In the famous tsipouradika of Volos

While visiting Volos, the city of the Argonauts, you will definitely pass by a tsipouro taverna (tsipourádiko and, in plural, tsipourádika) as they are dispersed in every nook and cranny: almost 600 (!) of them bear the gastronomic stamp of the city and provide people with a favourite meeting point; that is the unrivalled landmark of Volos.

A traditional habit

The process by which tsipouradika came to be enjoyed dates back a long way, to the 19th century. They were born out of a need for workers to have a place to ‘hangout’ near their work, as at lunchtime they could not go back to their neighbourhoods. 

So, small restaurants sprang up, serving simple meals at reasonable prices, accompanied by pure tsipouro (pomace brandy) originally coming form Tyrnavos and the villages of Pelion, and served in thimbles! These first tavernas became places where ordinary, open-hearted people could get together, thereby creating the appropriate culture. 

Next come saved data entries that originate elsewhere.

According to ML-r²SCAN, the indium–zirconium anti-site defect pair in In3Zr2 (Fdd2) (charge: 0) has an energy to exchange two nearby atoms of 1.99 eV.
At the ML-r²SCAN level, the oxygen–niobium anti-site defect pair in NbO5P (Cmc2_1) (charge: 0) shows an energy to exchange two nearby atoms of 9.99 eV.
According to ML-r²SCAN, Au and Ga on each other's sites in LiAuGa (P-6m2) (charge: 0) has an energy to exchange two nearby atoms of 0.43 eV.
At the ML-r²SCAN level, Ru and Nb on each other's sites in NbRu2 (P63/mmc) (charge: 0) shows an energy to exchange two nearby atoms of 0.54 eV.
At the ML-r²SCAN level, the scandium–nickel anti-site defect pair in Ni12Ti3Sc (Im-3m) (charge: 0) shows an energy to exchange two nearby atoms of 2.32 eV.
At the ML-r²SCAN level, the cobalt–rhodium anti-site defect pair in Rh3Co10Al3 (Fd-3m) (charge: 0) shows an energy to exchange two nearby atoms of -0.09 eV.
At the ML-r²SCAN+rVV10 level, Au and Sr on each other's sites in SrAu2 (Cmcm) (charge: 0) shows an energy to exchange two nearby atoms of 2.85 eV.
According to ML-r²SCAN, the ruthenium–antimony anti-site defect pair in RuLaSb2 (P4/nmm) (charge: 0) has an energy to exchange two nearby atoms of 3.18 eV.
At the ML-r²SCAN level, the gold–zinc anti-site defect pair in AuZn (Pnma) (charge: 0) shows an energy to exchange two nearby atoms of 0.42 eV.
According to ML-r²SCAN, the gold–scandium anti-site defect pair in Au4Sc (I4/m) (charge: 0) has an energy to exchange two nearby atoms of 1.87 eV.
At the ML-r²SCAN level, the gallium–platinum anti-site defect pair in PtGaMn4N2 (P-6m2) (charge: 0) shows an energy to exchange two nearby atoms of 0.57 eV.
According to ML-r²SCAN, the nickel–iron anti-site defect pair in FeNi3Pm2Ge4 (P-4m2) (charge: 0) has an energy to exchange two nearby atoms of -0.01 eV.
According to ML-r²SCAN, La and Na on each other's sites in Na2LaPuS4 (P2/m) (charge: 0) has an energy to exchange two nearby atoms of 0.42 eV.
According to ML-r²SCAN, Sr and Zn on each other's sites in SrZnSi2S6 (C2/c) (charge: 0) has an energy to exchange two nearby atoms of 2.10 eV.
According to ML-r²SCAN+rVV10, the tellurium–selenium anti-site defect pair in Bi2Se2Te (C2) (charge: 0) has an energy to exchange two nearby atoms of 0.08 eV.
At the ML-r²SCAN level, the vanadium–titanium anti-site defect pair in V3TiC4 (Pm-3m) (charge: 0) shows an energy to exchange two nearby atoms of -0.20 eV.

A fitted model's guesses.

ML-r²SCAN predicts that barium silicofluoride (P2_1/c) has a shear modulus μ of 24 GPa.
ML-r²SCAN predicts that InCrS3 (Pnma) has a shear modulus μ of 19 GPa.
ML-r²SCAN gives Cd4ClH8Li2MnO16 (P-1) a shear modulus μ of 14 GPa.
ML-r²SCAN+rVV10 predicts that Mg4Zn3 (R-3) has a shear modulus μ of 24 GPa.
ML-r²SCAN gives AgCa2Cu3In4 (P-4m2) a shear modulus μ of 18 GPa.
ML-r²SCAN gives ordered Mg2.5Zn0.5Fe2 (P4bm) a shear modulus μ of 37 GPa.
ML-r²SCAN gives In2Mg6N (P4/mmm) a shear modulus μ of 35 GPa.
ML-r²SCAN predicts that CaIr2Zr (P4/mmm) has a shear modulus μ of 58 GPa.
ML-r²SCAN gives Mn2Na2O6Zn (C2/m) a shear modulus μ of 62 GPa.
ML-r²SCAN+rVV10 predicts that S2TlY (R-3m) has a shear modulus μ of 29 GPa.
ML-r²SCAN predicts that Cs3HS2O8 (C2/m) has a shear modulus μ of 10 GPa.
ML-r²SCAN predicts that SiTe4Tl2 (P2_1/c) has a shear modulus μ of 6 GPa.
ML-r²SCAN gives Au2Fe3Hf6V3 (P4/mmm) a shear modulus μ of 59 GPa.
ML-r²SCAN+rVV10 gives As3CoMo (R-3) a shear modulus μ of 94 GPa.
ML-r²SCAN+rVV10 gives Cs6Na3SbTa2Te12 (P-1) a shear modulus μ of 5 GPa.
ML-r²SCAN+rVV10 predicts that HgRb2Se (Fm-3m) has a shear modulus μ of 11 GPa.
ML-r²SCAN gives Ba4Ca2N7SrV3 (Pm) a shear modulus μ of 21 GPa.
ML-r²SCAN gives C3Nb4O2 (C2/m) a shear modulus μ of 128 GPa.
ML-r²SCAN gives LuBO3 (P31) a shear modulus μ of 88 GPa.
ML-r²SCAN predicts that Sc2CuCo (P4/mmm) has a shear modulus μ of 53 GPa.
ML-r²SCAN gives Ti4WRh3 (P4/mmm) a shear modulus μ of 50 GPa.
ML-r²SCAN gives seligmannite AsCuPbS3 a shear modulus μ of 17 GPa.
ML-r²SCAN predicts that InPt2Y2 (P4/mbm) has a shear modulus μ of 40 GPa.
ML-r²SCAN predicts that Co2ScTi3 (Pmc2_1) has a shear modulus μ of 40 GPa.
ML-r²SCAN+U gives K4Mn3NiO6Sb (Fdd2) a shear modulus μ of 22 GPa.
ML-r²SCAN gives AuMn6Ni2Pt2Zn2 (Immm) a shear modulus μ of 62 GPa.
ML-r²SCAN+rVV10 gives VMoTe2Cl6O3F7 (Pm) a shear modulus μ of 10 GPa.
ML-r²SCAN+rVV10 predicts that GePd3S12Sn2 (P4_2bc) has a shear modulus μ of 24 GPa.
ML-r²SCAN+rVV10 predicts that ordered MgTe0.25Se0.75 (P-6m2) has a shear modulus μ of 34 GPa.
ML-r²SCAN+rVV10 predicts that GeNbO6Sb (P3) has a shear modulus μ of 39 GPa.
ML-r²SCAN predicts that Cu35Mn4Ta (I4/m) has a shear modulus μ of 55 GPa.
ML-r²SCAN gives Ir3K2Sb3 (P6_3/mcm) a shear modulus μ of 24 GPa.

the β-AlInₓGa₁₋ₓO₃ (x = 0.5)/β-(InₓGa₁₋ₓ)₂O₃ (x = 0.125) heterojunction on β-Al₀.₇₅Ga₁.₂₅O₃(010) was studied in an ML model of a dielectric-dependent hybrid with spin–orbit coupling (remark: this method failed a lab check), where its conduction band step from β-AlIn₀.₅Ga₀.₅O₃ to β-In₀.₂₅Ga₁.₇₅O₃ equals -0.24 eV.
Within ML-r²SCAN with HSE06's shift, non-crystalline Ga₆Mg₁₈Se₂₃Te₅₃ (remark: a learned potential made the glass; this method failed a lab check) is found to have an estimated Tauc-plot optical bandgap of 0.95 eV.
Ca₅Ga₄SiIr₉Au₃ in P4mm was studied in ML-r2SCAN, where its estimated band gap equals 0.00 eV.
the InₓAl₁₋ₓAs (x = 0.375)/AlAs heterojunction on InP(001) was studied in ML-HSE06 with spin–orbit coupling (remark: this method failed a lab check), where its conduction band step from In₀.₃₇₅Al₀.₆₂₅As to AlAs equals -0.08 eV.
Within ML-r2SCAN, iodine in nickel at 900 K is found to have an intergranular segregation free energy of -1.30 eV.
Within ML-r2SCAN, Ba₂Y₆Pt in P1 is found to have a modulus of rigidity (G) of 14.5 GPa.
non-crystalline Nb₀.₈₆Al₀.₀₆Ga₀.₀₆Si₀.₀₂O₂.₃₇ was studied in ML-r²SCAN+rVV10 (remark: a learned potential made the glass), where its density (d) equals 4.08 g/cm³.
Within ML-r²SCAN with HSE06 band edges, Pm on the Mg site (Pm_Mg) in Mg₂BiV₃S₁₁ in I4̄2d (remark: further charges may be stable; 4f levels left out) is found to have a (0/+) donor level above the valence band of 1.47 eV.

Machine-learning estimates for real and hypothetical materials (not calculations).

ML-DFT (r2SCAN) run on BaSrRu₂O₈ (R3̄, No. 148) finished: hole mass = 17 m_e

compound, space group, system, theory, remark, result
Co2FeGa (111) contact to Sr2ZnN2 (001), -, -, ML-r²SCAN+rVV10 with HSE06 band edges, this method failed a lab check, electron barrier height 0.4 eV
Sc1 Te4 Tl2 Y1, No. 10, -, ML-r²SCAN+rVV10, -, effective mass of a hole (m*h) 0.23 m_0
Ag1 F2 Mo1 O4 P1, No. 2, -, ML-r²SCAN+rVV10, -, estimated band-gap energy 0.7 eV
bilayer NiBi2S4, -, -, ML-r²SCAN+rVV10, this method failed a lab check, work of separation 0.38 J m-2
SrTi4(PO4)6, R-3, "Sr and Ti on each other's sites, charge: 0", ML-r²SCAN, -, ΔE for site exchange of a nearby atom pair 5.1 eV
CoO (100)/SrY2O4 (001) stack, -, -, ML-r²SCAN+rVV10 with HSE06 band edges, -, VBM of CoO relative to SrY2O4 1.7 eV
Cl1 Cs1 Se2 Th1, No. 11, -, ML-r²SCAN+rVV10, -, effective mass of a hole (m*h) 2.5 m_0
Bi4 Rh1 Te1, No. 15, -, ML-r²SCAN+rVV10, -, formation energy -0.1 eV/atom
SnC, R3m, Sn on C's site, ML-HSE06, further charges may be stable, ε(+/0) − Ev 0.4 eV
Ba12 Ca9 Nb1 Zr8(311), No. 216, -, ML-r²SCAN, -, WF 2.5 eV
junction between InxAl1−xAs (x = 0.25) and AlxGa1−xAs (x = 0.75) (substrate: In0.96Ga0.04P(001)), -, -, ML-HSE06+SOC, this method failed a lab check, VBM of In0.25Al0.75As relative to Al0.75Ga0.25As -0.1 eV
Hf5Sb4, I4/m, -, ML-r²SCAN, -, bulk modulus K 84 GPa
Ga1 Ge1 Nd1 O6 Sr1(01-1), No. 2, -, ML-r²SCAN+rVV10, -, γ_surf 1.6 J m-2
CdAl2I8, C2/m, (201) surface, ML-r²SCAN+rVV10, -, valence band maximum below the vacuum level 6.5 eV
YGa2/Si (111), -, -, ML-r²SCAN with HSE06 band edges, this method failed a lab check, electron barrier height 0.3 eV
CsNaV2N4O16, Cmmm, -, ML-HSE06, -, formation energy -1.1 eV/atom
a-SiO2/a-HfO2 (oxide layer: 75% P + 25% Na), -, -, ML-r²SCAN, a learned potential made the glass; this method failed a lab check; the HfO2 is largely crystalline, shift in threshold voltage -0.83 V
Co3 H1 Si6, No. 164, -, ML-r²SCAN, -, estimated band-gap energy 0.0 eV
"MoO3 (100)/cubic ZnS (100) stack, fit 2", -, -, ML-r²SCAN+rVV10 with HSE06 band edges, -, VBM of MoO3 relative to ZnS -2.3 eV
As1 H3 O4, No. 161, -, ML-r²SCAN, -, static relative permittivity 5.2
Ag1 F6 Ti1 Tl1, No. 152, -, ML-r²SCAN, -, effective mass of a hole (m*h) 17 m_0
ordered Mg0.75Zn0.25O, No. 8, -, an ML model of an optimally tuned hybrid with spin-orbit coupling, -, estimated band-gap energy 5.8 eV
amorphous Ag8S62Se30, -, -, ML-r²SCAN+rVV10, a learned potential made the glass, Young's modulus 15 GPa
V (110) on top of WO3 (−101), -, -, ML-r²SCAN+rVV10 with HSE06 band edges, -, electron barrier height -0.1 eV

Learned estimates of DFT results (not calculations).

Compound & Symmetry & Functional & Result \\
\hline
BaAg2Te2 & P-3m1, #164 & ML-r2SCAN and r2SCAN+rVV10 & electronic permittivity 7.90 \\
Si8C7ONH & P3m1, #156 & ML-HSE06 & electronic permittivity 5.49 \\
K2Ba6SrCdBi4Sb2 & P-1, #2 & ML-HSE06 & electronic permittivity 8.9 \\
MgGaAgB2S4 & P21 & ML-r2SCAN & electronic permittivity 5.95 \\
RbCdGeAs2 & P-1, #2 & ML-r2SCAN & electronic permittivity 8.4 \\
K3Li3SbAs & Fm-3m, #225 & ML-HSE06, on the structure from r2SCAN+rVV10 & electronic permittivity in HSE06 5.65 \\
FrK3Li12Si4O16 & I4/m, #87 & ML-r2SCAN & electronic permittivity by r2SCAN 2.67 \\
sulfur trioxide (SO3) & P4/nmm, #129 & ML-r2SCAN & electronic permittivity by r2SCAN 2.46 \\
MgZnSi2As4 & I-4, #82 & ML-HSE06 & electronic permittivity 9.5 \\
Bi3(TeO6)(BO3) & P6_3, #173 & ML-r2SCAN and HSE06 & electronic permittivity 4.60 \\
Sr6SeS5 & Cmcm & ML-HSE06 & electronic permittivity 4.26 \\
CaNi2(AsO4)2 & R-3 & ML-r2SCAN+U+rVV10 and HSE06 & electronic permittivity 3.40 \\
K9Zr3Nb6GaO27 & Fdd2, #43 & ML-r2SCAN & electronic permittivity by r2SCAN 4.41 \\
Co(CH4N2S)2(SCN)2 & P-1, #2 & ML-HSE06 & electronic permittivity 3.42 \\
Li3BeCu2O6 & Imma, #74 & ML-r2SCAN & electronic permittivity 6.52 \\
TaAl13Tl3Bi2S27 & P-1 & ML-r2SCAN & electronic permittivity 5.39 \\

Later these gatherings were joined by refugees, who were often not customers but shop-owners, as the Asia Minor cuisine blended well with local dishes.

Those carrying on this tradition today have preserved the spirit and the atmosphere of the original tavernas. The mood is relaxed and people are often treated to food or drinks. Groups of friends usually join up and strangers find themselves singing together in impromptu choirs. The distinctive little bottles of tsipouro are served at the tables by the dozen to accompany delicious dishes. The atmosphere is unbeatable, defining the entire life of the city, as tsipouradika are open from early in the morning until late at night.

 

Good appetite!

For lunch or dinner, in the afternoon or evening, the tsipouradika are what a pub would be in England, or a bistrot in France. What really make the difference are the grills, the frying pans, and the saucepans that indefatigably make delicious meze, ranging from fresh fish (sardines, picarels, red mullets, anchovies, dusky groupers, bonitos and swordfish) to shellfish and seafood in general. To round off your palate’s party, here come fried shrimps on tomatoe sauce and feta cheese, stuffed squids, octopuses on vinegar, grilled feta cheese, steamed mussels, baked potatoes, and, of course, fresh salads.

Picture people getting together and having fun, while tasting all these mouth-watering dishes and having tsipouro, and you’ll have already started your sightseeing in the city of Volos. But then again, why not actually visit it?